Cloud computing: an e-Infrastructure for collaborative research
By Tavleen Oberoi and Surjeet Mishra, Tata Consultancy Services, India
Research institutions and organisations are looking beyond their own walls for innovation, opting to create research collaborations to cope with the challenges of a rapidly changing world. Such research collaborations are joint ventures involving two or more organisations with the common objective of producing new scientific knowledge by collating their individual strengths.
Collaborative research involves sharing ideas and concepts through personal meetings and electronic communication; fabricating and materialising those ideas; implementing the ideas in parallel; sharing the results; testing the products; and finally, releasing those products. This scenario becomes more complicated when the collaborating parties are distributed, occupying different geographies and time zones. Thus, a research partnership requires good communication, fast data sharing and high processing power for complex operations. Cloud computing is emerging as a suitable platform to meet these demands.
What is cloud computing?
Cloud computing provides compute resources – such as scalable virtualized servers, data centres, and economical bandwidth – over the Internet. In addition, clouds can provide complex and traditionally expensive database services, such as automatic data indexing data and querying. Major cloud service providers – such as Amazon, IBM, Microsoft and Google – provide these resources using the Infrastructure as a Service (IaaS) model, one of three types of cloud service (Platform as a Service (PaaS) and Software as a Service (SaaS) being the other two). Cloud resources are available on a pay-per-use basis: the consumer pays for the amount of resources they use and the duration of their usage.
Cloud computing assuages the initial investment required to set up hardware, software and networking equipment, and also reduces maintenance costs. It allows for dynamic scaling, such that computing capacity can be increased or decreased as required. Clouds also avoid common problems such as poor network connection or hardware failure since they distribute work across multiple computers. Further, cloud computing can reduce the cost of running applications with lower access rates, since cloud servers can be automatically started on request, or stopped after certain duration of idleness, hence reducing the duration of resource usage.
Cloud usage in collaborative research
Cloud computing can support collaborations between institutes and businesses. It can provide a platform for communicating and exchanging ideas, thus helping organisations of all sizes to work together and beyond their individual boundaries.
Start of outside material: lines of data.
First-principles data

crystal & space group & case & method & remark & result \\
\hline
ZnCu$_{3}$ & P6$_{3}$/mmc, #194 & Au on the Zn site (AuZn), on 1 of 6 sublattice sites & DFT-r2SCAN & - & energy of substitution 0.25 eV \\
L10 VIr & P4/mmm & (101) surface, 13.1 Å film & DFT-r2SCAN & - & density of states N(E) averaged over approximately E$_{F}$ ± 0.2 eV 0.796 states/eV per atom \\
HfRh6Al5 & C2/m & neutral Hf-on-Al antisite (site 2 of 3), 36-atom cell & DFT-PBEsol & - & density of states N(E) averaged over approximately E$_{F}$ ± 0.4 eV 0.415 states/eV per atom \\
K$_{2}$H$_{2}$MnOF$_{5}$ & P2$_{1}$/m, #11 & - & DFT-PBEsol & not the ground state & largest on-site spin moment 3.323 μ_B \\
(001)-oriented theta-Al$_{2}$O$_{3}$ surface & - & 10.9 Å thick & revTPSS & - & ionization potential 6.56 eV \\
Zn$_{2}$Pt$_{3}$V & P4/mmm, #123 & - & r²SCAN+SOC & - & formation enthalpy -0.59 eV/atom \\
(10$\bar{1}$1)-oriented Mo$_{3}$N$_{2}$ surface & R$\bar{3}$m, #166 & 4.9 Å thick & mBEEF & - & calculated band gap 0.00 eV \\
Cd5ZnS6 & P31m & N substituting for S (site 1 of 3), 1 in 18 & SevenNet-0 (machine-learned potential) & - & energy of substitution 3.13 eV \\
(110)-oriented Pt$_{8}$Ru surface & I4/mmm, #139 & 5.9 Å thick & vdW-DF-cx & - & workfunction 5.61 eV \\
Al$_{3}$Ir$_{4}$Fe & P4/mmm, #123 & neutral Fe vacancy (VFe), calculated in a cell of 32 atoms & rVV10 & - & density of states N(E) averaged over approximately E$_{F}$ ± 0.4 eV 0.325 states/eV per atom; electron spin polarization in an energy window around E$_{F}$ -16.10 %; M$_{tot}$ per cell 12.53 μ_B; largest on-site spin moment 3.177 μ_B \\
CuAgIn$_2$Te$_4$ & Pm, no. 6 & - & BEEF-vdW & - & calculated band gap 0.00 eV \\
Ti$_{3}$ScAsP & Amm2, #38 & - & MS-PBEl & - & density of states N(E) averaged over approximately E$_{F}$ ± 0.4 eV 0.766 states/eV per atom \\
LaAu & Pnma & - & r²SCAN+D3(BJ)-ATM & doubtful: it includes the strain energy of another functional's geometry & formation enthalpy -0.89 eV/atom \\
(100)-oriented PdLa$_{3}$ surface & Pnma, #62 & 7.2 Å thick & DFT-PBEsol & - & workfunction 2.98 eV \\
W$_{2}$VCN$_{2}$ & P$\bar{6}$m2, #187 & - & optB88-vdW & - & density of states N(E) averaged over approximately E$_{F}$ ± 0.2 eV 0.339 states/eV per atom \\
ZnLiCl$_{3}$ & Cmc2$_{1}$, #36 & two-dimensional structure, 1L & rVV10 & - & cleavage energy 0.24 J m⁻² \\
Fe8Au & C2/m & - & DFT-HSE06 & - & magnetic moment per atom 2.58 Bohr magnetons per atom \\
ReMoS$_{3}$Se & P2/m, #10 & - & r²SCAN+D3(BJ) & - & formation enthalpy -0.69 eV/atom \\
Ir3Ni & P4/mmm & (110) surface, 7.6 Å film & DFT-HSE06 & doubtful: it includes the strain energy of another functional's geometry & surface energy per unit area 3.35 J m⁻² \\
Zn$_{2}$HgS$_{2}$Se & P3m1, #156 & - & Stillinger-Weber (force field) & - & lowest Γ-point phonon frequency excluding acoustic modes (imaginary reported as negative) 60.07 cm-1 \\
RuAl$_{2}$ & I4/mmm, no. 139 & Bi replacing Al, on 1 of 18 sublattice sites & DFT-r2SCAN & - & lattice parameter a 3.178 angstrom; c 8.436 angstrom; average nearest-neighbor distance at the 14-coordinate dopant site 2.896 angstrom; change in average atomic volume 3.645 % \\
Fe4Ir3Ni & C2/m & Ru substituting for Ir (next to 8 Fe and 4 Ni), 1 in 12 & DFT-PBEsol & not the ground state & density of states N(E) averaged over approximately E$_{F}$ ± 0.4 eV 1.269 states/eV per atom; electron spin polarization in an energy window around E$_{F}$ 11.69 %; M$_{tot}$ per cell 34.82 μ_B; largest on-site spin moment 2.138 μ_B \\
CsMnVCl6 & P312 & (11-20) surface, 12.6 Å film & WC & - & workfunction 5.29 eV \\
Ge$_{2}$Sb$_{4}$SeTe$_{7}$ & Pm, #6 & Hg on the Sb site (HgSb) (site 3 of 4), on 1 of 8 sublattice sites & r²SCAN+rVV10 & - & lattice parameter a 7.276 angstrom; b 4.197 angstrom; c 14.08 angstrom; average nearest-neighbor distance at the 6-coordinate dopant site 3.225 angstrom; change in average atomic volume -1.031 % \\
HfTi3Cu2 & P4mm & neutral Ti vacancy (12-fold site), 24-atom cell, from the pure elements & DFT-HSE06 & doubtful: it includes the strain energy of another functional's geometry & energy of formation 3.30 eV \\
InScSe$_{2}$ & R3m, #160 & - & DFT (LDA) & doubtful: it includes the strain energy of another functional's geometry & formation enthalpy -1.15 eV/atom \\
(100)-oriented MoNbO$_{4}$ surface & I$\bar{4}$m2, #119 & 7.9 Å thick & rev-vdW-DF2 & - & density of states N(E) averaged over approximately E$_{F}$ ± 0.2 eV 0.241 states/eV per atom \\
Zr2VCo3 & P63/mmc & (10-10) surface, 13.0 Å film & DFT-PBEsol & - & surface energy per unit area 2.52 J m⁻² \\
(100)-oriented Sn$_{2}$AuPtSr surface & P4/nmm, #129 & 7.0 Å thick & DFT-PBEsol & doubtful: the cell's symmetry or starting geometry may have kept it from a lower structure & workfunction 3.93 eV \\
Ru$_{4}$SrBa$_{3}$O$_{12}$ & Pm, #6 & - & DFT-HSE06 & - & largest on-site spin moment 1.399 μ_B \\
ReNa$_{2}$I$_{6}$ & P$\bar{3}$1m, #162 & - & BEEF-vdW & not the ground state; doubtful & hole effective mass (harmonic mean over directions) 1.385 m₀ \\
Al$_{4}$Ni$_{2}$PtRu & P4mm, #99 & neutral Pt vacancy (VPt), calculated in a cell of 32 atoms & optB88-vdW & - & density of states N(E) averaged over approximately E$_{F}$ ± 0.4 eV 0.405 states/eV per atom \\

For example, according to a Reuters’ article, Sogeti Groups, a leading provider of IT services, used ‘IBM idea factory for cloud computing’ to run the first collaborative brainstorming session of its kind.
In collaborative research, clouds also permit collaborative development and/or testing, allowing each of the collaborators to access the product centrally, without keeping multiple copies at each location. For example, TCS Innovation Labs is working with a research partner to create an advanced visualization portal for social video documentaries. While TCS has been responsible for technology, its partner has been responsible for content creation. A convenient approach has been to provide a set of powerful content creation and visualization tools on a shared server, accessible to both. Amazon Web Services (AWS) was selected as the platform for this, providing cheap storage costs and dynamic scalability of processing power and storage; this allowed the incremental addition of content and sophisticated video processing tools, without requiring upfront capital investment from either partner. Another advantage of such shared environments is the speed of content ingestion and technology feedback. Clouds also reduce the costs of travelling to meet partners, and facilitate remote and mobile operations.
What does the future hold?
Cloud computing is evolving and is predicted to have a great future. We can expect partnerships between different companies to add a new dimension to cloud services. For instance, Yahoo and TATA Computational Research Laboratories (CRL) recently announced an agreement to jointly support cloud computing research in India: CRL’s supercomputer ‘EKA’ (the world’s fourth fastest supercomputer) will run Yahoo’s open-source distributed computing software to support data intensive computations.
However questions still remain regarding cloud’s data security. Currently, there is no provision for inter-cloud operability of an application; such a feature would allow users of a single application to choose between various services from different providers. With the evolution of cloud we can expect the present services to grow, with many new and attractive features enhancing cloud computing as an e-infrastructure for research and business solutions.